§ What is needed: Each line from the start of the entries through the line that contains "Ca4Rh3CuH12 [Im-3m, #229]" should be output exactly, please.

──────── Extracted information

Hg3MgCa2O6 [P63/mcm] by r²SCAN -> modulus of rigidity 20 GPa, Young modulus 56 GPa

Ca4Rh3CuH12 [Im-3m, #229] was studied in r2SCAN, where its cell volume per atom equals 10 Å^3/atom.
SrZrAs [I4/mmm] was studied in r2SCAN+rVV10, where its cell volume per atom equals 26 Å^3/atom.
Within r2SCAN, ThCr2Si2-type PrNi2As2 [I4/mmm] is found to have a cell volume per atom of 17 Å^3/atom.
CaAgAsO4 [Cmcm, #63] was studied in r2SCAN, where its cell volume per atom equals 14 Å^3/atom.
Within r2SCAN+D3, SrCd2BrCl5 [P3m1, #156] is found to have a cell volume per atom of 28 Å^3/atom.
Within r2SCAN+D4, SiHBr [Pmmn, #59] is found to have a cell volume per atom of 24 Å^3/atom.
Sc2NS [P63/mmc] was studied in r2SCAN+rVV10, where its cell volume per atom equals 14 Å^3/atom.
CaNiGa3Ge [I4mm, #107] was studied in r2SCAN, where its cell volume per atom equals 18 Å^3/atom.
Pt3Au4Sn7 [R-3m, #166] was studied in r2SCAN+rVV10, where its cell volume per atom equals 22 Å^3/atom.
When NbTe2 (C2/m) is measured, the volume is 26.20 Å³/atom (diffraction). 1T-NbTe2 was studied in r2SCAN+rVV10, where its cell volume per atom equals 27 Å^3/atom.
Experiment gives LiCoO2 (R-3m) a volume of 8.04 Å³/atom (298 K, diffraction). LiCoO2 [R3m] (no spin) was studied in r2SCAN+U, where its cell volume per atom equals 8 Å^3/atom.
Lu2(NO2)Cl5 [P1] was studied in rev-vdW-DF2, where its cell volume per atom equals 24 Å^3/atom.
Within r2SCAN+rVV10, RaGe2Br6 [R3, #146] is found to have a cell volume per atom of 36 Å^3/atom.
CsBSe2 [C2/c] was studied in r2SCAN, where its cell volume per atom equals 30 Å^3/atom.
TlInSn2S4 [C2/m] was studied in r2SCAN+rVV10, where its cell volume per atom equals 24 Å^3/atom.
Sr3OI3Br [P-1, #2] was studied in r2SCAN+rVV10, where its cell volume per atom equals 33 Å^3/atom.
Na2CdZnP2 [Pmmn, #59] was studied in HSE06, where its cell volume per atom equals 22 Å^3/atom.
Within r2SCAN, Mo2ReAlSi5 [I4mm, #107] is found to have a cell volume per atom of 13 Å^3/atom.
TlAg(CN)2 [P4/mmm, #123] was studied in r2SCAN, where its cell volume per atom equals 21 Å^3/atom.
Within r2SCAN, PdPtBe [P4/mmm, #123] is found to have a cell volume per atom of 13 Å^3/atom.
Within r2SCAN+rVV10, Ag2InRhF8 [P2, #3] is found to have a cell volume per atom of 15 Å^3/atom.
W2Te3O15 [R-3c, #167] was studied in r2SCAN, where its cell volume per atom equals 12 Å^3/atom.
Within r2SCAN+rVV10, CaSnSe2 [R-3m, #166] is found to have a cell volume per atom of 27 Å^3/atom.
Experiment gives KI (Fm-3m) a volume of 44.09 Å³/atom (diffraction). Within vdW-DF3-opt2, KI [Pm-3m, #221] is found to have a cell volume per atom of 38 Å^3/atom.
Within r2SCAN, ZrTiSn [P63/mmc] is found to have a cell volume per atom of 20 Å^3/atom.
La2SiTe [R-3m, #166] was studied in r2SCAN+rVV10, where its cell volume per atom equals 32 Å^3/atom.
Within r2SCAN, Cu4TiSe4 [P-43m, #215] is found to have a cell volume per atom of 20 Å^3/atom.
Li3(N3)Br2 [C2/m] was studied in r2SCAN, where its cell volume per atom equals 20 Å^3/atom.
Within r2SCAN, Ba4PtS3 [Pm-3m, #221] is found to have a cell volume per atom of 33 Å^3/atom.
RhPS [P213, #198] was studied in HSE06, where its cell volume per atom equals 15 Å^3/atom.
SrSnGeSe4 [P21, #4] was studied in r2SCAN+rVV10, where its cell volume per atom equals 29 Å^3/atom.
In experiments on Ca2MgWO6 (P21/c), the volume is 11.60 Å³/atom (293 K, diffraction). Ca2MgWO6 [R3, #146] was studied in r2SCAN, where its cell volume per atom equals 12 Å^3/atom.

Computed values

| crystal | symmetry | functional | small-sphere absorption in water over the 400–700 nm range [μm²/μm³] | small-sphere absorption in water over the 700–1350 nm range [μm²/μm³] |
|---|---|---|---|---|
| orthorhombic TaVMo3 | Cmcm | r2SCAN | 10 | 3.8 |
| cubic LaRhP | P213 | r2SCAN | 15 | 4.3 |
| orthorhombic PdPtGa | Pnma | r2SCAN | 18 | 4.6 |
| cubic ScZrPtCu | F-43m | r2SCAN | 24 | 6.4 |
| Ba2AgIn2 | C2/m | r2SCAN | 24 | 7.7 |
| orthorhombic BaAg7Zn5 | Imm2 | r2SCAN | 21 | 2.6 |
| tetragonal V4CrMn5 | P4/mmm | r2SCAN | 11 | 5.8 |
| rhombohedral LaPd4Ga2Al | R-3m | r2SCAN | 31 | 3.6 |
| tau-manganese aluminum | - | r2SCAN | 16 | 5.0 |
| rhombohedral Zn8Ga6Al | R-3 | r2SCAN | 4.1 | 1.3 |
| rhombohedral Sc8Sb3PTe4 | R-3m | r2SCAN | 13 | 8.4 |
| tetragonal Tb2Au2Sn | P4/mbm | r2SCAN | 17 | 4.1 |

Simulation summary

| formula | space group | case | functional | remark | result | measured |
|---|---|---|---|---|---|---|
| Al2SeS | P-3m1, trigonal | - | PBE+D3(BJ) | - | D_calc 2.988 g/cm^3; mean NN distance 2.382 Å; lattice parameter a 3.636 Å; c 16.02 Å; mean bond length between the Al site and its 4 nearest neighbours 2.428 Å | - |
| cubic BaTiO3 | Pm-3m, cubic | -1.6% [110] uniaxial strain | r2SCAN | - | strain energy 3.147 meV atom⁻¹; uniaxial tensile stress (negative in compression) -4.992 GPa | - |
| InGaAlP3 | Cm | - | PBE | - | D_calc 3.731 g/cm^3; mean NN distance 2.412 Å; lattice parameter a 14.85 Å; unit-cell edge length b 3.982 Å; c 9.518 Å; lattice parameter β (conventional cell) 105.6 deg | - |
| scandium indium nitride ScInN2 | P3m1, trigonal | - | PBE | - | C33 162.3 GPa; C44 47.08 GPa | - |
| Ge2BiSbTeSe4 | Cm, monoclinic | (100) in-plane biaxial strain of -2.4% | PBE | doubtful | strain energy 8.647 meV atom⁻¹ | - |
| cadmium mercury sulfide CdHgS2 | Cm, monoclinic | -0.5% [100] uniaxial strain | AM05 | - | hole effective mass (harmonic mean over directions) 0.200 m_e; strain energy 0.093 meV atom⁻¹; uniaxial tensile stress (negative in compression) -0.236 GPa | - |
| BaCr4O9 | P-6c2 | - | PBE+U | - | largest atomic spin magnetic moment 2.960 Bohr magnetons | - |
| Ba2CuCrF8 | Fmmm | - | PET-OMat-S (machine-learned potential) | - | lowest zone-centre optic mode frequency (negative when imaginary) 55.83 cm^-1 | - |
| manganese magnesium selenide MnMgSe2 | R3m, rhombohedral | - | PBEsol | not the ground state | hole effective mass (harmonic mean over directions) 0.295 m_e; largest atomic spin magnetic moment 4.328 Bohr magnetons | - |
| cubic ZrO2 | Fm-3m, cubic | pressurized to 12 GPa | PBEsol | - | mean atomic volume 10.4 Å^3/atom | ZrO2 (Fm-3m) at ambient pressure: volume = 11.34 Å³/atom (diffraction) |
| Sb4S3Se3 | P2/m, monoclinic | - | PBE+D3(BJ) | - | formation energy -0.30 eV/atom | - |
| Li3AsO4 | Pnma | on the lattice of Li3PO4 | LDA | doubtful | hole effective mass (harmonic mean over directions) 4.445 m_e | - |
| InGaSe2 | R3m | on the lattice of InGaS2 | PBE+D3 | - | calculated Eg^dir 0.854 eV | - |
| indium gallium aluminum nitride InGaAl2N4 | I-42m, tetragonal | - | MACE-MPA-0 (machine-learned potential) | - | mean atomic volume 12.0 Å^3/atom | - |
| GeSiO4 | Pmn21 | - | PBEsol | - | largest Si–ligand distance in the first coordination shell 1.812 Å | - |
| tantalum niobium vanadium nitride TaNbV2N4 | Pmm2, orthorhombic | - | PET-OMat-S (machine-learned potential) | - | Voigt–Reuss–Hill shear modulus 223.7 GPa; Hill-averaged Young's modulus 547.4 GPa | - |
| MoSe2 | - | sheet | PBEsol+SOC | - | calculated band-gap energy 1.48 eV | - |
| GeWO5 | I4mm, tetragonal | pressurized to 4.5 GPa | PBE | - | calculated Eg^dir 2.359 eV | - |
| Ti5Mo2C3N4 | Imm2, orthorhombic | (100) in-plane biaxial strain of +3% | vdW-DF-cx | - | calculated band-gap energy 0.00 eV | - |
| Ti-Nb-Mo compound Ti2NbMo3 | Cmmm, orthorhombic | (001) in-plane biaxial strain of +2.4% | PBEsol | - | density of electronic states g(E) within roughly 0.2 eV on either side of the Fermi level 0.999 states/eV per atom; strain energy 13.02 meV atom⁻¹; average of the two in-plane principal stresses (tension taken as positive) 5.793 GPa | - |
| anatase HfO2 | - | - | r2SCAN | - | polycrystalline shear wave velocity 2.432 km/s; Debye temperature ΘD from the average sound velocity 339.3 K | HfO2 (P21/c): Debye temperature = 484 K (polycrystal, from elastic constants, from sonic-resonance elastic moduli) |
| Fe-Ni-Zn-Al compound FeNi2ZnAl2 | Pm, monoclinic | - | PBE | - | density of electronic states g(E) within roughly 0.4 eV on either side of the Fermi level 0.610 states/eV per atom; spin polarization P close to the Fermi level -11.93 %; largest atomic spin magnetic moment 0.780 Bohr magnetons | - |
| Ba2PbSnO6 | I4/m | at 6 GPa | AM05 | - | calculated Eg^dir 0.521 eV | - |
| W4Se5Te3 | P3m1, trigonal | -1% [1-100] uniaxial strain | LDA | doubtful | me* 0.43 m_e | - |
| cubic ZnSe | - | (001) in-plane biaxial strain of -1% | Stillinger-Weber (force field) | - | mean atomic volume 22.6 Å^3/atom | unstrained ZnSe (F-43m): volume = 22.55 Å³/atom (diffraction) |
| zirconium tin titanium oxide Zr2SnTiO8 | I-42m, tetragonal | - | rigid-ion Morse (force field) | without LO-TO splitting | highest-frequency Γ mode without LO–TO splitting 862 cm^-1 | - |
| In6N5P | P3m1 | - | PET-MAD-S 1.6 (machine-learned potential) | - | mean atomic volume 17.0 Å^3/atom | - |
| B2 CoGa | Pm-3m, cubic | under biaxial strain of +3% in the (110) plane, other dimensions fixed | PBE | - | lowest zone-centre optic mode frequency (negative when imaginary) 180.0 cm^-1 | - |
| lanthanum titanium aluminum sulfide La2TiAlS6 | P4/mmm, tetragonal | - | MACE-MPA-0 (machine-learned potential) | without LO-TO splitting | highest-frequency Γ mode without LO–TO splitting 398 cm^-1 | - |
| eta2-AlCu | C2/m | +1.2% biaxial strain in the (001) plane | LDA | - | density of electronic states g(E) within roughly 0.2 eV on either side of the Fermi level 0.205 states/eV per atom; strain energy 3.221 meV atom⁻¹; average of the two in-plane principal stresses (tension taken as positive) 3.203 GPa | - |
| Ni | Fm-3m | at 4.5 GPa | WC | - | total magnetic moment per atom 0.61 μB per atom | Ni (Fm-3m) at ambient pressure: saturation moment per atom = 0.6 μB (bulk) |
| face-centered cubic Au | - | - | EAM (force field) | - | mean atomic volume 17.0 Å^3/atom | volume = 16.96 Å³/atom (diffraction) |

────────────────

§ Result of this task:
Hg3MgCa2O6 [P63/mcm] by r²SCAN -> modulus of rigidity 20 GPa, Young modulus 56 GPa

Ca4Rh3CuH12 [Im-3m, #229] was studied in r2SCAN, where its cell volume per atom equals 10 Å^3/atom.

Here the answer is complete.